Do I recycle or compost paper and cardboard?

Updated on 25/4/2026 Posted on 14/9/2022

Recycling is fantastic because it keeps waste paper out of landfill, and you can recycle paper sustainably. It doesn’t have to be done with just a recycling bin.

Clean paper recycling

Only clean paper and paper products can go in recycle bins because contamination interferes with the paper recycling process. Contaminants include oil, grease, food residue, waterproof coating and sticky tape.

However, you don’t have to landfill all waste paper that are unsuitable for factory recycling. Some types can be reused to make compost.

Sorting waste paper

Sorting paper and cardboard for recycling is good practice. For example, recycle the clean top half of an empty pizza box and compost its oily bottom half.

Another example is sorting paper towels stained with food for composting and discarding those soiled with cleaning chemicals.
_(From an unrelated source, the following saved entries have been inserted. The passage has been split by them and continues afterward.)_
DFT results

MgCd3Te4 (space group Pc) by PBEsol → formation energy -0.48 eV/atom
Ba2FePbO6 (space group Fm-3m, #225) by LDA (remark: not the ground state; doubtful: it includes the strain energy of another functional's geometry) → formation energy -2.19 eV/atom
Na2PdS2 (space group Cmc2_1, #36) by PET-OMat-S (machine-learned potential) → formation energy -0.86 eV/atom
RbSnTe2 (space group I4/mcm, #140) by PET-OMat-S (machine-learned potential) → formation energy -0.57 eV/atom
HfZr2Si2 (space group P3m1, #156) by PBEsol → formation energy -0.27 eV/atom
NaCrF6 (space group Fm-3m) by r2SCAN → formation energy -2.55 eV/atom
Hf2Sn3S10 (space group C2/m, #12) by PET-MAD-S 1.6 (machine-learned potential) (remark: doubtful: it includes the strain energy of another functional's geometry) → formation energy -1.01 eV/atom
MgGaInSe2STe (space group P1) by PET-MAD-S 1.6 (machine-learned potential) → formation energy -0.88 eV/atom
IrPtRh4Ni2Al8 (space group Imm2, #44) by PBEsol → formation energy -0.90 eV/atom
Au2CuIn (space group I4/mmm, #139) by r2SCAN → formation energy -0.10 eV/atom
SrCaIr2O6 (space group C2/m) by PBEsol (remark: doubtful) → formation energy -1.75 eV/atom
Sr2Mn4GaSi3 (space group Amm2, #38) by HSE06 (remark: doubtful: it includes the strain energy of another functional's geometry) → formation energy -0.05 eV/atom
ordered Zr0.5Ti2.5S4 (space group Cmmm, #65) by PBEsol → formation energy -1.49 eV/atom
HfCr3Al2C2 (space group P3m1, #156) by RPA@r2SCAN → formation energy -0.26 eV/atom
TaMoN (space group P4/nmm, #129) by LDA (remark: doubtful: it includes the strain energy of another functional's geometry) → formation energy -1.04 eV/atom
LaCoNb2O7Cl (space group P4/mmm, #123) by PBEsol → formation energy -2.51 eV/atom
Cr2Ru3Sn (space group P4/mmm, #123) by BEEF-vdW (remark: doubtful: it includes the strain energy of another functional's geometry) → formation energy 0.16 eV/atom
Sc2TiVO6 (space group R3) by r2SCAN (remark: not the ground state) → formation energy -3.40 eV/atom
ZrNbNi2Si4 (space group P4mm, #99) by revTPSS (remark: doubtful: it includes the strain energy of another functional's geometry) → formation energy -0.72 eV/atom
PdAgZnIn (space group F-43m, #216) by RPA@r2SCAN → formation energy -0.31 eV/atom
IrNi (space group Pm-3m) by PET-OMat-S (machine-learned potential) → formation energy 0.14 eV/atom
AgInSn (space group C2/m, #12) by r2SCAN (remark: doubtful: it includes the strain energy of another functional's geometry) → formation energy 0.09 eV/atom
Zn3PrBi2 (space group P-3m1, #164) by MACE-MPA-0 (machine-learned potential) → formation energy -0.21 eV/atom
Sc3TiO (space group Pm-3m, #221) by r2SCAN (remark: not the ground state) → formation energy -1.24 eV/atom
Calculated properties

Calculations on an O atom (bonded to 3 In and 1 Zn; to 3 In without the defect; 2.52 Å from the defect) at an O vacancy (charge +2; the missing O was bonded to 3 In and 1 Zn; nearest metals Zn at 2.1 Å, In at 2.5 Å, In at 2.8 Å, In at 2.9 Å and Zn at 3.2 Å) in In-Ga-Zn oxide (amorphous, 5:1:3 metal atomic ratio) with LAK on r²SCAN geometries (remark: such values missed their lab check; a learned potential made the glass; includes a lasting rearrangement of the glass) yield a ¹⁷O NMR quadrupolar coupling parameter C_Q of 3.00 MHz.
Calculations on a free-standing (100) film of 2 cation layers cut from cubic (Fm-3m) HfO2 (bare, held to its symmetry) with LDA on r²SCAN+rVV10 geometries (remark: not checked against measurements; keeps its phase only while its symmetry is held) yield a surface energy σ (mean of both faces) of 3.27 J m-2, an energy with respect to the bulk monoclinic (P21/c) phase of 2758.4 meV per cation and an abs. face-to-face vacuum-level offset of 0.00 eV.
Calculations on an O atom (bonded to 3 In at 2.09 to 2.22 Å) in amorphous In2O3 (defect-free, quenched sample 1) with HSE06 on r²SCAN geometries (remark: such values missed their lab check; a learned potential made the glass) yield a ¹⁷O NMR quadrupolar coupling parameter C_Q of -3.20 MHz.
With r²SCAN+rVV10, we obtain for the reaction S (adatom) + Si (top layer) → S (top layer) + Si (adatom) (an adatom's exchange into the top layer) on adsorbate-free Si(001)-(2×1) strained biaxially by −3.0% in the surface plane (surface supercell of 2.22 nm²) a zero-point energy difference between transition state and initial state of -0.04 eV and a ZPE correction to the reaction energy of -0.03 eV.
Calculations on the reaction RuOF4* → RuOF3* + F* on Ru(0001) with rev-vdW-DF2 yield a breaking Ru-F bond distance at the TS of 2.35 Å, a rigid-slab imaginary frequency at the first-order saddle point, given as a positive number of 92 cm⁻¹, a net adsorbate charge at the transition state from Bader analysis of -1.64 e and a ZPE correction to the forward barrier of -0.02 eV.
Calculations on Ti on Si's site in β-Si3N4 (P63/m) (charge -2, spin 1, about Cs symmetry, nucleus: Si with 4 N at 1.65 to 1.77 Å, 2.82 Å from the atom with the most spin) with r²SCAN on HSE06 geometries yield a ∫(ρ↑ − ρ↓) dV over the atom's Voronoi cell of 0.027 electrons.
Calculations on La2Ni5B4 (C2/m) (r2SCAN structure, axes b < c < a) with r²SCAN with spin–orbit coupling + Boltzmann transport with a constant mean free path (remark: the same calculation in r2SCAN missed its lab check; so anisotropic that a polycrystal's value can lie far from the mean) yield a directional mean of the ordinary Hall coefficient for ωcτ ≪ 1 at 295 K (RH < 0 for electrons) of -0.264 ×10⁻¹⁰ m³/C.
With HSE06-D3//r²SCAN+rVV10, we obtain for propene adsorbed on α-cristobalite SiO2(101) with 4.9 single silanols per nm² (molecularly adsorbed at 0.61 per nm²) (remark: the same calculation in r2SCAN+rVV10 missed its lab check) a ΔE_ads (negative means binding) of -0.49 eV.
DFT results

r2SCAN+rVV10 run on cubic SrTiO3 (Pm-3m), neutral O vacancy, 40-atom cell, from the pure elements (remark: doubtful) finished: defect formation energy = 6.11 eV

- BeSe in P42/mnm: LDA theoretical band-gap energy 2.76 eV [measured: BeSe (adamantine, F-43m): band gap = 4.3 eV (300 K)]
- ScRuCo₂C in P4/mmm, under biaxial strain of +1% in the (001) plane: optB88-vdW total magnetic moment per atom 0.20 μB/atom
- PdCo8 in I4/mmm, +3% biaxial strain in the (001) plane: r2SCAN (remark: without LO-TO splitting) highest optical phonon frequency at Γ 250 1/cm
- CaPdCuGa in R3m: PBEsol c13 23.72 GPa, c33 73.00 GPa, c44 16.46 GPa, polarization-averaged intraband plasma energy 6.425 eV, in-plane Drude plasma frequency 7.332 eV, bare c-axis plasma frequency ωp,c 4.039 eV
- Bi₂S₃ in R-3c, uniaxial [0001] strain of +1.6%: AM05 softest optical mode frequency at q = 0 (negative if unstable) 43.51 1/cm
- La₂Au₂Zn₄InGa in C222: PBEsol (remark: doubtful: the k-mesh, or the interpolation on it, may be too coarse) cell parameter a 6.127 angstrom, unit cell dimension c 6.146 angstrom
- MoPtS₂Te₂ in P3m1: HSE06 (remark: doubtful: it includes the strain energy of another functional's geometry) formation energy -0.40 eV atom⁻¹
- MgCdHgSe₃ in P3m1: PBEsol atomic volume 27.8 Å³/atom
- V₆Pd₂CuAu in Amm2: HSE06 atomic volume 13.7 Å³/atom
- Ba2TcH7 in Cm, +4.5% shear strain between [001] and [010]: PET-OMat-S+D3(BJ) (machine-learned potential) softest optical mode frequency at q = 0 (negative if unstable) 60.67 1/cm
- AlVO₄ in F-43m: PBEsol Hill-averaged shear modulus GH 22.99 GPa, VRH Young's modulus 64.02 GPa, c11 118.2 GPa, c12 89.71 GPa, c44 31.71 GPa
- NbPt₂S₃Se₃ in P3m1: rVV10 DOS within ~0.2 eV of EF 0.317 states/eV per atom, Hill-averaged shear modulus GH 29.18 GPa, VRH Young's modulus 72.83 GPa, c11 150.5 GPa, c12 44.64 GPa, c13 26.10 GPa
- NaAu in Fm-3m: HSE06 theoretical band-gap energy 1.35 eV
- GaBrCl₂ in P1, in the unit cell of InBrCl₂: PET-OMAD-S+D3(BJ) (machine-learned potential) (remark: without LO-TO splitting) highest optical phonon frequency at Γ 287 1/cm
- Sc₅Co₄Ni in P4/mmm, uniaxial [100] strain of +1.6%: PBEsol softest optical mode frequency at q = 0 (negative if unstable) 64.58 1/cm
- Mg₄Se₃S in P6₃mc: HSE06 (remark: doubtful: it includes the strain energy of another functional's geometry) mixing energy relative to MgSe and MgS in the P63mc structure 3.467 meV per atom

How does waste paper help composting?

Garden waste can get too dry to compost properly because of its low water absorbency. Shredded or torn paper mixed in your wastes can help retain the water you add to moisten your compost.

Cardboard can help if the opposite occurs - a stinky, slimy mess resulting from too much water in a traditional compost bin or tumbler. To remove the bad smell, mix in torn up cardboard to help separate the waste matter and absorb water.

In compost jargon, paper and cardboard are carbon-rich wastes. Take care not to add too much since an excess in carbon slows composting.

Send less paper to landfill

Recycled paper products are made sustainably from clean paper and cardboard. You can recycle food stained waste paper into compost at home, or even compost it along with food waste using a compost system like Bioverter. Less paper ends up in landfills if you sort your wastes for recycling and composting.